■ Instructions to follow ■
Answer these from the passage on a community college job.
1. In which season of the second year on the job market did the writer apply to a community college?
2. Who reminded the writer of having once wanted to teach at a community college?
3. What re-enforced the writer's lurking sense of inadequacy?

■ Supplied passage ■
━━━━━━━━

My first year on the job market yielded few interviews at such places; my second year even fewer. By the spring of that second year, when desperation set in, I sent off an application to a community college and, remarkably, given my overly specialized training, I landed the job. When I did, my wife reminded me that I had once wanted to teach at a community college. That was not, however, how I felt by the end of my graduate education. It's shameful to me now, but after I accepted the job, instead of feeling jubilant, I actually felt like a failure. I was more inclined to agree with one of my professors, who encouraged me to consider not taking the position, since a community college job—with its teaching workload and lowly status—would permanently banish me from the ranks of respectable academia. My academic training had insidiously convinced me that working at anything but a four-year institution meant that I had not really made the grade. My rational self told me that there were many others in my position, or worse, and that the arbitrary nature of the job market certainly was not an indictment of my own abilities, but I couldn’t help shaking the feeling that my position somehow reflected my own inadequacies. This lurking sense of inadequacy was re-enforced by the reactions that I received from my four-year colleagues. If only I had listened to my professor, I might still be holding down multiple adjunct positions while chasing that elusive academic position. Or perhaps I’d be one of the lucky ones, a low-paid assistant professor sweating tenure, hurriedly trying to transform my dissertation into a publishable manuscript.

━━━━━━━━

■ Records ■
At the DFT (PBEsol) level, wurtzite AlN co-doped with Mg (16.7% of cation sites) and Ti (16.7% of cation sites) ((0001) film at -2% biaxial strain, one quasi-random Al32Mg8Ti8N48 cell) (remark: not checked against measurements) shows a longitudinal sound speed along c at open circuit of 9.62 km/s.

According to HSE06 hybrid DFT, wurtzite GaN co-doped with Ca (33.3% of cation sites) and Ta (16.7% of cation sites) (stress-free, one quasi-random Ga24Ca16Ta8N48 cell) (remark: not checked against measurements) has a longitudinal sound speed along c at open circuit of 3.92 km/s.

━━━━━━━━

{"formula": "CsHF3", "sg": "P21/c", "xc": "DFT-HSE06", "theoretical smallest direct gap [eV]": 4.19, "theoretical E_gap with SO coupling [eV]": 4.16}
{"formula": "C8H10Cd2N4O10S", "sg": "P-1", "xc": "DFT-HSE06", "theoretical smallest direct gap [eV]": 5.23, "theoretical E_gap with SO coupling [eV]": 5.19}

━━━━━━━━

■ Output for this exercise ■
1. Spring.
2. The writer's wife.
3. The reactions received from four-year colleagues.